Efficient in-plane nanomagnetic non-majority logic gate based arithmetic computation

Abstract

Nanomagnetic Logic (NML) based computation started emerging as a key alternative towards the Beyond CMOS based Rebooting Computing paradigm. Arithmetic computation using this NML can be performed using majority (based on the principles of Magnetic Quantum-dot Cellular Automata) and non-majority logic gates. However there have been extensive studies on the majority logic gates based NML arithmetic architectures, its counterpart needs extensive analysis. Kurtz et al., and Varga et al., have performed the pioneering work in designing non- majority based `AND', `OR' operations. Here in this study, we introduce the non-majority voting gate based half-subtractor and adder architecture design methodology. To the best of author's knowledge this is the first time demonstration of arithmetic nanomagnetic implementation using non-majority gate.
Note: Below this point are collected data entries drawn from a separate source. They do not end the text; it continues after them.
DFT results

Within rev-vdW-DF2, CaV2O6 (#12) (-0.5% axial strain in the [001] direction) is found to have a strain energy per atom of 0.077 meV/atom and an applied uniaxial stress (σ > 0 for tension) of -0.253 GPa. Within r²SCAN, Sc3Ru2Cu (#123) (cell parameters taken from Ti3Ru2Cu) is found to have a ρλ figure of merit for c-axis transport of 9.152 10⁻¹⁶ Ω m². RuNiCu2Al4 (Pmmm) was studied in GGA-PBEsol, where its mean atomic volume equals 12.7 Å^3/atom. Ge5SSe4 (I4/mmm) was studied in BEEF-vdW, where its heat of formation equals -0.21 eV/atom. Ni6In5Sn (#155) was studied in MACE-MPA-0 (machine-learned potential), where its isotropic aggregate VS equals 1.740 km s⁻¹ and its Debye temperature from elastic constants equals 222.9 K. ordered Ga0.25Al0.75P0.75As0.25 (#38) was studied in BEEF-vdW, where its calculated minimum direct band gap equals 1.555 eV. RbHgGaF6 (P312) was studied in HSE06, where its lattice parameter a equals 5.740 Å, its c-axis length equals 5.871 Å, its density equals 4.656 g cm⁻³ and its average nearest-neighbour interatomic distance equals 2.056 Å. ordered Cd0.25Zn0.75Se0.5Te0.5 (#160) (+2.25% axial strain in the [11-20] direction) was studied in N12 (remark: doubtful: the gap is so narrow that the bands may be crossed or inverted), where its calculated energy gap equals 0.07 eV. CaI2 (#166) was studied in r2SCAN+D3(BJ), where its mean atomic volume equals 40.6 Å^3/atom. Sr2CdH6 (#225) (cell parameters taken from Ba2CdH6) was studied in GGA-PBEsol (remark: without LO-TO splitting), where its highest optical phonon frequency at Γ equals 1190 cm^-1. Within GGA-PBEsol, Mg6SeSTe4 (#12) is found to have a heat of formation of -0.97 eV/atom. Ta3W2Ru (P3m1) was studied in PET-MAD-S 1.6 (machine-learned potential), where its elastic stiffness coefficient c44 equals 85.25 GPa, its polycrystalline Poisson's ratio ν (Hill average) equals 0.319, its vL (polycrystal) equals 4.336 km s⁻¹, its isotropic aggregate VS equals 2.235 km s⁻¹ and its Debye temperature from elastic constants equals 293.2 K. GaBiS4 (#65) was studied in LDA, where its heat of formation equals -0.10 eV/atom. Within HSE06, NaCuMgSnSe4 (#82) is found to have a calculated minimum direct band gap of 1.570 eV and a mh* (harmonic average over directions) of 0.704 mₑ. Within QSGW, BaPtAs2O8 (#12) is found to have a calculated energy gap of 4.81 eV. InGaAl4P2Sb4 (Cm) was studied in PBEsol+D3(BJ), where its calculated energy gap equals 0.71 eV. Hg6S2Se3Te (#156) was studied in mBEEF (remark: doubtful: it includes the strain energy of another functional's geometry), where its heat of formation equals -0.18 eV/atom. Within r²SCAN, MgCo2B2 (#139) is found to have a basal-plane resistivity due to electron-phonon scattering at 300 K of 8.847 μΩ-cm, a phonon-induced electrical resistivity in the c direction at 300 K of 22.54 μΩ-cm, an e-ph coupling constant of 0.153 and a mean free path of electrons at 300 K of 21.51 nm. Within HISS, ZrPt (#51) is found to have a mean atomic volume of 18.0 Å^3/atom. In the lab, ZrPt (Pm-3m) shows a volume of 18.13 Å³/atom (diffraction). ordered Sc3Ag2Al0.5In0.5 (#139) (cell parameters taken from Sc6Cu4AlIn) was studied in GGA-PBEsol, where its density of electronic states g(E) within roughly 0.4 eV on either side of the Fermi level equals 0.820 states/eV per atom. Within HSE06, RbKNb2O6 (R3m) is found to have a calculated minimum direct band gap of 3.857 eV. In2GaAl3N6 (#156) was studied in GGA-PBEsol, where its average electron effective mass equals 0.17 mₑ. Within GGA-PBEsol, SnPbCl4 (#2) is found to have a mean atomic volume of 28.4 Å^3/atom. Within rMS-RPBEl, MgSiPSb (Cc) is found to have a heat of formation of -0.22 eV/atom. Within MACE-MPA-0 (machine-learned potential), Pb4HgS3Se2 (R3m) is found to have a mean atomic volume of 27.2 Å^3/atom. Within GGA-PBEsol, ZrSnS4 (#82) is found to have a GH of 5.67 GPa, an E_Hill of 14.37 GPa, an elastic stiffness coefficient c11 of 15.28 GPa, an elastic stiffness coefficient c12 of 3.17 GPa and an elastic stiffness coefficient c13 of 13.20 GPa. CdSbS2Br (#12) was studied in GGA-PBEsol, where its mean atomic volume equals 23.9 Å^3/atom. As measured, it has a volume of 24.56 Å³/atom (293 K, diffraction). TaMo7 (#65) was studied in r²SCAN, where its lattice parameter a equals 6.330 Å, its lattice constant b equals 8.973 Å, its c-axis length equals 4.476 Å, its density equals 11.14 g cm⁻³ and its average nearest-neighbour interatomic distance equals 2.737 Å. Within r²SCAN, SnCGeSi5 (#25) (+2.25% shear deformation between [001] and [010]) is found to have an average nearest-neighbour interatomic distance of 2.199 Å, a distance from germanium to the closest atom in its first coordination shell of 2.182 Å and a longest Ge bond length in the first coordination shell of 2.388 Å. Within SCAN, ordered TaW0.5Mo0.5C2 (#156) (remark: doubtful: it includes the strain energy of another functional's geometry) is found to have a heat of formation of -0.09 eV/atom. Within GGA-PBEsol, Bi2S2Se (#71) is found to have an incompressibility of 40 GPa. Within LDA, NiGe (P213) is found to have a density of electronic states g(E) within roughly 0.2 eV on either side of the Fermi level of 0.388 states/eV per atom.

{"formula": "HfO₂/SiO₂ (La-doped) on Si(001)", "case": "mean line of the regular O atoms inside the amorphous SiO2 on the channel's upper face in a stack", "xc": "HSE06 ΔSCF", "remark": "one small model of the interface", "binding energy of the oxygen 1s core level with respect to the top of the silicon valence band, calibrated on one measured line [eV]": 532.13}
{"formula": "CdF2(111)", "case": "reaction Cd* + F* + SiCl4(g) → CdCl* + SiFCl3(g) at a top Cd atom (originally bonded to 7 F), 1.50 nm² cell", "xc": "rev-vdW-DF2//r2SCAN+rVV10", "remark": "not checked against measurements", "ΔE_rxn for the ligand-uptake step [eV]": -1.21}
{"formula": "α-cristobalite SiO₂(101) slab with single (Q3) silanols at a coverage of 4.9 nm⁻²", "case": "C atom (in C13H17Hf; bonded to 3 H and C; one of 2 alike) of the adsorbed product of the step O-H* + Hf(MeCp)2Me(OMe) → O-Hf(MeCp)2Me* + MeOH, 0.61 nm⁻² coverage", "xc": "r2SCAN on r2SCAN+rVV10 geometries", "remark": "the product may have lower forms", "ground-state q_Bader(C) [e]": -0.01, "Bader charge on C in the core-hole state, including the charge of the hole [e]": -1.15, "adsorbate Bader electron gain in the core-hole state (overstates charge transfer)": 0.05, "initial-state ΔBE(C 1s) range across like atoms (max − min) [eV]": 0.35}
{"formula": "the reaction SiH2Br2* → SiHBr2* + H* on Si/Ti-terminated C54-TiSi2(131) (axes a < b < c)", "xc": "harmonic transition-state theory on RPBE//rev-vdW-DF2", "remark": "an adsorbate has partly split; the barrier may be too low, as DFT didn't follow the whole path; it probably has a faster way to split", "log10 of the forward rate constant in s⁻¹ at 200 °C": 9.8, "log10 of the forward rate constant in s⁻¹ at 300 °C": 10.4, "log10 of the forward rate constant in s⁻¹ at 400 °C": 10.9}
{"formula": "gaseous IrBr3", "xc": "PBE0-D3(BJ)", "remark": "a ground state's spin is unsure", "distance from the central Ir to the ligand Br atom [angstrom]": 2.311, "intrinsic atomic orbital (IAO) charge of the central Ir atom [e]": 0.62, "q(Ir) of the central atom from Bader analysis [e]": 0.69}
{"formula": "Si substitutional at the Se site of freestanding single-layer InSe", "xc": "HSE06", "remark": "not checked against measurements", "formation energy when neutral (from diamond-structure Si and solid Se) [eV]": 3.23}
{"formula": "amorphous Ga-Zn oxide (Ga:Zn = 5:1)", "case": "Ga atom (bonded to 4 O; 2.86 Å from the defect) at an O vacancy holding one H (charge -1; as H on metal; the missing O was bonded to 2 Ga and 1 Zn; nearest metals Ga at 1.2 Å, Ga at 1.8 Å, Zn at 2.5 Å, Ga at 3.3 Å and Ga at 3.3 Å)", "xc": "HSE06 on r2SCAN geometries", "remark": "such values missed their lab check; a learned potential made the glass; metals trap two of the electrons, and in HSE06 such forms are almost never as stable as charge +1", "quadrupole interaction constant C_Q of the ⁷¹Ga nucleus [MHz]": 29.3}
{"formula": "clean TiN(100)", "case": "reaction MoO2Cl* → MoO2* + Cl* (further dissociation; following MoO2Cl2 → MoO2Cl* + Cl*; the grafted Mo is bonded to one N and one Ti of the surface), A = 1.16 nm² per surface cell", "xc": "rev-vdW-DF2//r2SCAN+rVV10", "remark": "not checked against measurements; other bonds change too", "energy change of the reaction [eV]": 0.93}
{"formula": "gas-phase dissociative ionization e⁻ + Hf(OMe)3 → Hf(OMe)2⁺ + OCH3 + 2 e⁻", "xc": "B2GP-PLYP-D3(BJ)//ωB97X-D3(BJ)", "remark": "not checked against measurements", "thermochemical reaction threshold ΔE(0 K) [eV]": 11.03}
{"formula": "an isolated pair of neutral V and Ta atoms", "case": "lowest electronic state found, head-on collision, by centre-of-mass energy", "xc": "scalar-relativistic Hartree-Fock", "remark": "not checked against measurements", "r_min at 300 eV [angstrom]": 0.838, "r_min at 1000 eV [angstrom]": 0.623, "r_min at 3000 eV [angstrom]": 0.4475}
{"formula": "amorphous In-Zn oxide (In:Zn = 1:3)", "case": "O atom (neighbours Zn at 1.88 Å (which has 4 O), Zn at 2.04 Å (4 O), In at 2.24 Å (6 O), In at 2.25 Å (5 O); 2.37 Å from the defect) at interstitial H (charge 0; as H on metal; nearest metals Zn at 1.8 Å, Zn at 2.0 Å, In at 2.3 Å, In at 3.0 Å and Zn at 3.1 Å)", "xc": "r2SCAN", "remark": "a learned potential made the glass; the structure isn't a minimum in HSE06; this form is never the stable one in HSE06", "s-orbital spin population in the atom's PAW sphere [electrons]": 0.004, "on-site p spin magnetisation within the PAW radius [electrons]": 0.070}
{"formula": "one Cl-for-Al substitution 2.9 Å deep in NiAl(100) with Al termination", "xc": "BEEF-vdW on rescaled rev-vdW-DF2 geometries", "remark": "the same calculation in rev-vdW-DF2 missed its lab check on pure metals; the clean slab may be magnetic; run without spin, though it may be magnetic", "E_sub (Cl from HCl(g) − ½H₂(g), Al to Al(s)) [eV]": 4.26}
{"formula": "m-HfO₂ (011) slab in vacuum (P21/c, 8 cation layers)", "case": "H₂O uptake: 1 per 37 Å² per face", "xc": "r2SCAN+rVV10", "remark": "this method missed its lab check", "specific surface energy (mean of both faces, relative to the crystal and free H2O at 0 K) [J/m2]": 0.93, "adsorption energy per H₂O relative to the bare film (negative if favorable) [eV]": -2.460}
{"formula": "reaction Rh(hfac)(CO)2(g) + CH3CH(CH3)OH(g) → Rh(s) + 1/2 Hhfac(g) + CH3C(CH3)O(g) + CHF3(g) + 1/4 C2H4(g) + 3 CO(g)", "case": "Hhfac: hexafluoroacetylacetone (enol), hfac: hexafluoroacetylacetonate", "xc": "optB88-vdW//rev-vdW-DF2", "remark": "this method missed its lab check, putting depositions too far uphill", "electronic energy change of the reaction, ΔE [eV]": 2.34, "ΔG_rxn (200 °C, each gas at 1 bar) [eV]": -0.83, "ΔG_rxn (300 °C, each gas at 1 bar) [eV]": -1.43, "ΔG_rxn (400 °C, each gas at 1 bar) [eV]": -2.02}
{"formula": "layered Ruddlesden-Popper perovskite Sr₂ZrO₄", "case": "(001) thin film, 0% in-plane biaxial strain, P42/ncm, ideal Ruddlesden-Popper setting with a ≤ b", "xc": "PBEsol on r2SCAN+rVV10 geometries", "remark": "this method missed its lab check", "high-frequency dielectric constant along a": 4.22, "electronic dielectric constant ε∞ along b": 4.22, "electronic (ion-clamped) permittivity along c": 4.18}
{"formula": "1L-In₂S₃ (α-In₂Se₃ type)", "case": "ε_biaxial = +1%, optimised from a polar initial guess, 4-coordinated metal side down and 6-coordinated side up", "xc": "r2SCAN", "remark": "not checked against measurements", "VBM energy with the top-side vacuum level set to zero [eV]": -7.442, "CBM energy referenced to the top-surface vacuum level [eV]": -5.876}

DFT results

Crystal  Symmetry  Case  lab value  Functional  Result
CeMg3Al5  Imma  -  -  DFT-PBE  theoretical density 3.15 g/cc; energy relative to the most stable decomposition products 45 meV/atom; E_coh per atom 3.04 eV/atom; DOS at E_F 0.95 per eV per atom
O'3-sodium nickel oxide  C2/m  -  density = 4.72 g/cm³ (monoclinic low-temperature form)  r2SCAN+rVV10  theoretical density 4.89 g/cc; energy relative to the most stable decomposition products -37 meV/atom; E_coh per atom 4.38 eV/atom
Pt2Al3  P-3m1  -  Pt2Al3 (phase not stated): density = 9.862 g/cm³ (phase stable below 1794 K, X-ray)  DFT-r2SCAN  theoretical density 9.82 g/cc; E_coh per atom 5.51 eV/atom; DOS at E_F 0.17 per eV per atom
Hf3Fe2Si3  Cmcm  -  -  DFT-r2SCAN  theoretical density 9.81 g/cc; DOS at E_F 0.32 per eV per atom
Ca3Cu3ZnGa  Cmc2_1  -  -  DFT-r2SCAN  theoretical density 4.50 g/cc; energy relative to the most stable decomposition products 32 meV/atom; E_coh per atom 3.02 eV/atom; DOS at E_F 0.54 per eV per atom
NiVO3  P-1  -  -  r2SCAN+U  theoretical density 5.32 g/cc
CsLiTe  Cmce  -  -  DFT-r2SCAN  theoretical density 3.78 g/cc; energy relative to the most stable decomposition products 27 meV/atom; E_coh per atom 2.74 eV/atom
LiScTe2  I-42d  -  -  r2SCAN+rVV10  theoretical density 3.83 g/cc; E_coh per atom 3.88 eV/atom
CaOs2B2  I4/mmm  -  -  DFT-PBE  theoretical density 9.16 g/cc; energy relative to the most stable decomposition products 48 meV/atom; E_coh per atom 6.49 eV/atom; DOS at E_F 0.61 per eV per atom
NaRh6AlSi3  P-6m2  -  -  DFT-r2SCAN  theoretical density 7.89 g/cc; energy relative to the most stable decomposition products 95 meV/atom; E_coh per atom 5.38 eV/atom; DOS at E_F 0.61 per eV per atom
In2AlN3  Cmc21  -  -  DFT-r2SCAN  theoretical density 6.08 g/cc; energy relative to the most stable decomposition products 12 meV/atom; E_coh per atom 4.39 eV/atom
Lu2CuTiO6  Pmc2_1  -  -  r2SCAN+U  theoretical density 7.64 g/cc
LiMo2O4  C2/m  -  -  r2SCAN+rVV10  theoretical density 6.06 g/cc; E_coh per atom 5.69 eV/atom
Y2CuBr  R-3m  -  -  DFT-r2SCAN  theoretical density 5.26 g/cc; energy relative to the most stable decomposition products 106 meV/atom; E_coh per atom 4.12 eV/atom; DOS at E_F 0.81 per eV per atom
Mg5BeN4  Pm  -  -  DFT-r2SCAN  theoretical density 2.71 g/cc; E_coh per atom 4.03 eV/atom
NiAs-type zirconium monotelluride  -  -  -  DFT-r2SCAN  theoretical density 7.53 g/cc; energy relative to the most stable decomposition products 82 meV/atom; E_coh per atom 4.94 eV/atom; DOS at E_F 0.38 per eV per atom
Rb2Ge4O9  C2/m  -  -  DFT-r2SCAN  theoretical density 4.59 g/cc; E_coh per atom 4.62 eV/atom
NbNiAl  F-43m  -  -  DFT-r2SCAN  theoretical density 6.25 g/cc; E_coh per atom 5.30 eV/atom
NaCl-type holmium bismuthide  -  -  -  r2SCAN+rVV10  theoretical density 10.19 g/cc; energy relative to the most stable decomposition products -274 meV/atom; DOS at E_F 0.12 per eV per atom
Mo2ReO6  P4_2/mnm  no spin  -  DFT-r2SCAN  theoretical density 8.09 g/cc; E_coh per atom 5.86 eV/atom; DOS at E_F 0.259 per eV per atom
MoTeSe  R3m  -  -  r2SCAN+rVV10  theoretical density 7.24 g/cc; energy relative to the most stable decomposition products 30 meV/atom; E_coh per atom 4.24 eV/atom; DOS at E_F 0.03 per eV per atom
Li2CoO2(O2)  P-3m1  -  -  r2SCAN+U  theoretical density 3.94 g/cc; energy relative to the most stable decomposition products 20 meV/atom; DOS at E_F 0.10 per eV per atom
LaPt2Ge2  I4/mmm  -  -  DFT-r2SCAN  theoretical density 11.39 g/cc; energy relative to the most stable decomposition products 115 meV/atom; E_coh per atom 5.54 eV/atom; DOS at E_F 0.52 per eV per atom
Ca2Ni3Ge2Si2  P-4m2  -  -  DFT-r2SCAN  theoretical density 4.94 g/cc; energy relative to the most stable decomposition products 81 meV/atom; E_coh per atom 4.45 eV/atom; DOS at E_F 0.51 per eV per atom
Li3B2Cl9  P2_1  -  -  r2SCAN+rVV10  theoretical density 1.81 g/cc; energy relative to the most stable decomposition products 41 meV/atom; E_coh per atom 3.63 eV/atom
Ba5Ti3O11  Imm2  -  -  DFT-r2SCAN  theoretical density 6.02 g/cc; energy relative to the most stable decomposition products 58 meV/atom; E_coh per atom 6.18 eV/atom
Mg2SiS4  I-4  -  -  DFT-r2SCAN  theoretical density 2.18 g/cc; energy relative to the most stable decomposition products 94 meV/atom; E_coh per atom 4.08 eV/atom
Rb2Se3  Cmc2_1  -  -  r2SCAN+rVV10  theoretical density 4.10 g/cc; energy relative to the most stable decomposition products -39 meV/atom; E_coh per atom 2.92 eV/atom
iron vanadate  Cmmm  -  FeVO4 (phase not stated): density = 3.65 g/cm³ (crystalline phase)  r2SCAN+U  theoretical density 4.03 g/cc
Mg2PoTe  Pbam  -  -  r2SCAN+rVV10  theoretical density 4.58 g/cc; energy relative to the most stable decomposition products 19 meV/atom; E_coh per atom 3.01 eV/atom
CsThBrCl4  P2_1/c  -  -  r2SCAN+rVV10  theoretical density 4.05 g/cc; energy relative to the most stable decomposition products 24 meV/atom; E_coh per atom 4.42 eV/atom
Tl2Cd3Te4  P-3m1  -  -  r2SCAN+rVV10  theoretical density 6.84 g/cc; energy relative to the most stable decomposition products 38 meV/atom; E_coh per atom 2.49 eV/atom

SnSiO4 (P21) / PBEsol / conduction-band effective mass 0.53 m0
gamma-Co$_2$SiO$_4$, FM ordering / SCAN / electronic DOS in a window of about ±0.4 eV centered on the Fermi energy 0.569 states/eV per atom / spin polarization near E$_F$ -99.28 % / maximum site-projected spin moment 2.687 μB [experiment: Co2SiO4 (Pnma): ordered moment 3.35 μB (single crystal, for Co, 2.5 K, Co2 (4c) site, neutron diffraction)]
GaAl$_6$As$_6$Sb (#160), under biaxial strain of -1.5% in the (0001) plane, other dimensions fixed / PBE / ΔE vs. the undeformed cell 5.664 meV per atom / mean in-plane stress (negative in compression) -2.514 GPa
PbSi3Ge4 (Amm2) / PET-OMat-S+D3(BJ) (machine-learned potential) (remark: without LO-TO splitting) / maximum zone-center phonon frequency (no LO-TO splitting) 382 1/cm
CaGa$_2$C$_2$ (#10) / PBE / atomic volume 15.0 Å3/atom
Gd2TiAlO6 (P4/mmm) / SevenNet-l3i5 (machine-learned potential) / incompressibility 198 GPa
TlAg$_3$Se$_2$ (#12), under biaxial strain of -0.8% in the (001) plane / WC / computed energy band gap 0.33 eV
Ge$_4$SSe$_3$ (#6), under biaxial strain of -3% in the (001) plane, other dimensions fixed / PBE0 / computed minimum direct band gap 1.809 eV
PdNi$_3$In$_2$ (#187), under biaxial strain of -0.5% in the (0001) plane / PBE / computed energy band gap 0.00 eV
MnFePt$_3$Ni$_3$ (#115), under biaxial strain of -3% in the (001) plane / MACE-MPA-0 (machine-learned potential) / atomic volume 13.0 Å3/atom
AuSbO$_2$ (#156) / PBE / conduction-band effective mass 0.99 m0
CuAlTe$_2$ (#156), under biaxial strain of -3% in the (0001) plane / AM05 / ΔE vs. the undeformed cell 17.54 meV per atom / mean in-plane stress (negative in compression) -3.514 GPa
Zr$_3$SiGe$_2$O$_{12}$ (#3) / PBE / atomic volume 20.0 Å3/atom
CdHg$_4$S$_5$ (#119), [110] axis strained uniaxially by +3% / PBE / atomic volume 27.0 Å3/atom
PdMg$_4$ (#68) / PET-OMat-S (machine-learned potential) / wavenumber of the lowest-lying optical phonon at the Brillouin zone centre (negative if imaginary) 57.02 1/cm
NiO (Fm-3m), -1.2% biaxial strain in the (001) plane / LDA (VWN) (remark: not the ground state; doubtful) / magnetic moment per atom 0.00 μB/atom
GeSi$_7$C$_8$ (#160) / SevenNet-l3i5 (machine-learned potential) / ΔH$_f$ -0.18 eV atom⁻¹
vacancy-ordered double perovskite Cs$_2$SnCl$_6$ / PBEsol / incompressibility 11 GPa
cubic Li$_3$Bi, under biaxial strain of -1.2% in the (001) plane / PBE0@PBE / computed minimum direct band gap 2.397 eV
VOBr, sheet / PBE / magnetic moment per atom 0.67 μB/atom
SrHfO$_3$ (#63), [100] axis strained uniaxially by +1% / PBE / ΔE vs. the undeformed cell 1.057 meV per atom / uniaxial stress (+ tensile, − compressive) 2.543 GPa
Sc4InN5 (C2/m) / PBE / atomic volume 11.8 Å3/atom
IrCo3 (P-6m2), +2% biaxial strain in the (0001) plane, other dimensions held / PET-OMat-S (machine-learned potential) / ΔE vs. the undeformed cell 15.27 meV per atom / mean in-plane stress (negative in compression) 9.633 GPa
MgCdHgSe3 (P3m1) / PBEsol / ΔH$_f$ -0.65 eV atom⁻¹
SbRuFe$_2$O$_6$ (#146) / PBE / ΔH$_f$ -1.02 eV atom⁻¹
Na2HgO2 (I4/mmm), +1.6% biaxial strain in the (001) plane / PBE / conduction-band effective mass 0.56 m0
TiSiO4 (Cmmm), +1% biaxial strain in the (001) plane, other dimensions held / HSE06 / computed energy band gap 2.66 eV
MnFe$_2$Si (#166), under biaxial strain of +0.75% in the (11-20) plane / PBE (remark: doubtful) / atomic volume 11.0 Å3/atom [experiment: unstrained MnFe2Si (Fm-3m): volume 10.92 Å³/atom (diffraction)]
Li$_6$S$_2$HI (#5) / PBEsol+D3 / ΔH$_f$ -1.21 eV atom⁻¹
Cr$_3$PtN (#221), under biaxial strain of +3.6% in the (111) plane / PBE / unit-cell edge length a 3.898 angstrom / mass per unit volume 10.26 g/cm3 / average distance from each atom to its closest neighbor 2.100 angstrom / minimum distance from N to its nearest neighbors 1.949 angstrom / maximum first-shell N–neighbour separation r$_{max}$ 1.949 angstrom / ε$_⊥$ (normal to the (111) plane) -2.594 % [experiment: unstrained Cr3PtN (Pm-3m): a = 3.879 Å (experimental column of Table 9.1)]
NbSe$_2$Br$_2$ (#12), under biaxial strain of +1.2% in the (001) plane / PBE+D3(BJ) / wavenumber of the lowest-lying optical phonon at the Brillouin zone centre (negative if imaginary) 55.47 1/cm
MgZnP$_2$C$_2$ (#25) / PBEsol (remark: doubtful) / electronic DOS in a window of about ±0.2 eV centered on the Fermi energy 0.245 states/eV per atom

Subsequently, it can be inferred from the micromagnetic simulations and modeling that an asymmetrically shaped nanomagnet can be used as a compute nanomagnet in performing computation. The results show that only 4 nanomagnets are required to perform half subtractor/adder leading to area efficient design. This reduction is achieved by exploiting the principles of SP hybrid anisotropy and Boolean optimizations. Thus it can be observed that the non-majority voting based computation can lead to area efficient nanomagnetic arithmetic architecture design. Consequently, the thermal bit-stability analysis has also been carried out for the proposed sub-5o nm design.